Instructions to follow>
Find the word "structures" in the data. Return every line where it appears.

Collected data entries>
•••

Relaxed structures: Ca2Bi

In Ca2Bi, every Bi atom was replaced by As or Sb. Each began in the structure of Ca2Bi, and the atoms and the lattice relaxed within its symmetry.

Ca2As (I4/mmm), relaxed in PBE (VASP):
{"group": "I4/mmm", "cell": {"a": 4.578, "c": 15.864}, "sites": [["As", "4e", 0, 0, 0.1343], ["Ca", "4c", 0, 0.5, 0], ["Ca", "4e", 0, 0, 0.3208]]}

Ca2Sb (I4/mmm), relaxed in PBE (VASP):
{"group": "I4/mmm", "cell": {"a": 4.784, "c": 16.759}, "sites": [["Ca", "4c", 0, 0.5, 0], ["Ca", "4e", 0, 0, 0.3248], ["Sb", "4e", 0, 0, 0.1356]]}

Ca2Sb (I4/mmm), held on the lattice of Ca2Bi, relaxed in PBE (VASP):
{"group": "I4/mmm", "cell": {"a": 4.868, "c": 17.031}, "sites": [["Ca", "4c", 0, 0.5, 0], ["Ca", "4e", 0, 0, 0.3246], ["Sb", "4e", 0, 0, 0.1351]]}

Relaxed structures from a DFT study of the reaction MoO2Cl2* → MoOCl2* + O* on Mo(321) precovered with 10.8 O per nm²

They can include metastable forms and reference structures, such as a clean host or a free molecule. Learned potentials proposed many of the starting structures, and made any amorphous part.

A slab (Mo66O12), relaxed in rev-vdW-DF2 with the first 30 atoms held:
78
Lattice="9.9571 0 0 -1.9914 11.1768 0 0 0 25" pbc="T T F"
Mo 0 0 6
Mo 7.966 1.863 6
Mo 5.974 3.726 6
Mo 3.983 5.588 6
Mo 1.991 7.451 6
Mo 0 9.314 6
Mo 2.987 0.532 6.841
Mo 0.996 2.395 6.841
Mo 8.961 4.258 6.841
Mo 6.97 6.121 6.841
Mo 4.978 7.983 6.841
Mo 2.987 9.846 6.841
Mo 5.974 1.065 7.683
Mo 3.983 2.927 7.683
Mo 1.991 4.79 7.683
Mo 0 6.653 7.683
Mo 7.966 8.516 7.683
Mo 5.974 10.379 7.683
Mo 8.961 1.597 8.525
Mo 6.97 3.46 8.525
Mo 4.978 5.322 8.525
Mo 2.987 7.185 8.525
Mo 0.996 9.048 8.525
Mo -0.996 10.911 8.525
Mo 3.983 0.266 9.366
Mo 1.991 2.129 9.366
Mo 0 3.992 9.366
Mo 7.966 5.854 9.366
Mo 5.974 7.717 9.366
Mo 3.983 9.58 9.366
Mo 6.963 0.812 10.213
Mo 4.997 2.653 10.193
Mo 3.022 4.525 10.203
Mo 1.016 6.386 10.182
Mo -1.013 8.244 10.202
Mo 6.951 10.124 10.209
Mo -0.013 10.633 11.041
Mo -0.01 1.312 11.057
Mo 7.963 3.187 11.05
Mo 6.025 5.05 11.051
Mo 4.019 6.924 11.09
Mo 1.996 8.784 11.065
Mo 4.95 0.018 11.909
Mo 2.977 1.853 11.906
Mo 1.014 3.704 11.872
Mo -0.955 5.601 11.915
Mo 4.964 9.362 11.921
Mo 6.97 7.483 11.955
Mo 4.082 4.174 12.704
Mo 2.022 6.062 12.726
Mo 0.054 7.962 12.7
Mo 7.952 0.578 12.792
Mo 6.031 2.418 12.801
Mo 7.939 9.816 12.757
Mo 9.016 3.102 13.522
Mo 7.052 4.867 13.532
Mo 4.932 6.692 13.529
Mo 0.858 1.127 13.609
Mo 2.956 8.632 13.606
Mo 0.89 10.459 13.599
O 3.311 5.294 14.221
O 1.257 7.207 14.231
O -0.753 9.062 14.246
Mo 3.769 1.692 14.286
O 7.18 10.962 14.284
Mo 1.863 3.74 14.351
Mo 5.738 9.333 14.5
Mo 7.834 7.579 14.611
Mo 3.705 11.092 14.569
Mo -0.073 5.726 14.691
O 2.272 0.589 15.028
O 0.363 2.522 14.957
O 4.356 7.949 14.984
O 2.22 9.854 15.036
O 7.952 5.686 15.179
O 1.075 4.904 15.825
O 4.933 10.681 15.838
O 6.994 8.55 15.894

Relaxed crystal structures

NbTe2 (P63/mmc), relaxed in r2SCAN+rVV10:
{"group": "P6_3/mmc", "cell": {"a": 3.702, "c": 27.555}, "sites": [["Nb", "2a", 0, 0, 0], ["Nb", "2b", 0, 0, 0.25], ["Te", "4f", "1/3", "2/3", 0.0657], ["Te", "4f", "1/3", "2/3", 0.6841]]}

Relaxed structures: Ba2CoSe2O6Cl2

A uniaxial stress strained Ba2CoSe2O6Cl2 along [010]. Positive strain is tensile. The atoms and the rest of the lattice relaxed, so that the only stress is the imposed one.

Ba2CoSe2O6Cl2 (Pnnm), spin-polarized, relaxed in PBEsol (VASP):
{"group": "Pnnm", "cell": {"a": 6.768, "b": 12.501, "c": 5.343}, "sites": [["Ba", "4g", 0.1983, 0.7685, 0.5], ["Cl", "4g", 0.1823, 0.3992, 0.5], ["Co", "2a", 0, 0, 0], ["O", "4g", 0.0837, 0.6734, 0], ["O", "8h", 0.0992, 0.1078, 0.2563], ["Se", "4g", 0.2443, 0.5694, 0]]}

Ba2CoSe2O6Cl2 (Pnnm), -0.5% uniaxial strain along [010], spin-polarized, relaxed in PBEsol (VASP):
{"group": "Pnnm", "cell": {"a": 6.783, "b": 12.44, "c": 5.348}, "sites": [["Ba", "4g", 0.1986, 0.7686, 0.5], ["Cl", "4g", 0.1826, 0.3992, 0.5], ["Co", "2a", 0, 0, 0], ["O", "4g", 0.0833, 0.6724, 0], ["O", "8h", 0.0989, 0.1081, 0.2566], ["Se", "4g", 0.2454, 0.5688, 0]]}

Ba2CoSe2O6Cl2 (Pnnm), -1% uniaxial strain along [010], spin-polarized, relaxed in PBEsol (VASP):
{"group": "Pnnm", "cell": {"a": 6.799, "b": 12.377, "c": 5.354}, "sites": [["Ba", "4g", 0.1988, 0.7686, 0.5], ["Cl", "4g", 0.183, 0.3993, 0.5], ["Co", "2a", 0, 0, 0], ["O", "4g", 0.0829, 0.6714, 0], ["O", "8h", 0.0987, 0.1083, 0.2568], ["Se", "4g", 0.2464, 0.5682, 0]]}

Ba2CoSe2O6Cl2 (Pnnm), -1.5% uniaxial strain along [010], spin-polarized, relaxed in PBEsol (VASP):
{"group": "Pnnm", "cell": {"a": 6.814, "b": 12.315, "c": 5.361}, "sites": [["Ba", "4g", 0.1987, 0.7686, 0.5], ["Cl", "4g", 0.1839, 0.3991, 0.5], ["Co", "2a", 0, 0, 0], ["O", "4g", 0.0822, 0.6702, 0], ["O", "8h", 0.0987, 0.1086, 0.2572], ["Se", "4g", 0.2472, 0.5676, 0]]}

Ba2CoSe2O6Cl2 (Pnnm), -1.5% uniaxial strain along [010], other dimensions held, spin-polarized, relaxed in PBEsol (VASP):
{"group": "Pnnm", "cell": {"a": 6.767, "b": 12.315, "c": 5.342}, "sites": [["Ba", "4g", 0.1966, 0.7685, 0.5], ["Cl", "4g", 0.1825, 0.3992, 0.5], ["Co", "2a", 0, 0, 0], ["O", "4g", 0.0808, 0.6716, 0], ["O", "8h", 0.0998, 0.1082, 0.2568], ["Se", "4g", 0.2444, 0.5678, 0]]}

•••

Your solution>
Relaxed structures: Ca2Bi
Relaxed structures from a DFT study of the reaction MoO2Cl2* → MoOCl2* + O* on Mo(321) precovered with 10.8 O per nm²
They can include metastable forms and reference structures, such as a clean host or a free molecule. Learned potentials proposed many of the starting structures, and made any amorphous part.
Relaxed crystal structures
Relaxed structures: Ba2CoSe2O6Cl2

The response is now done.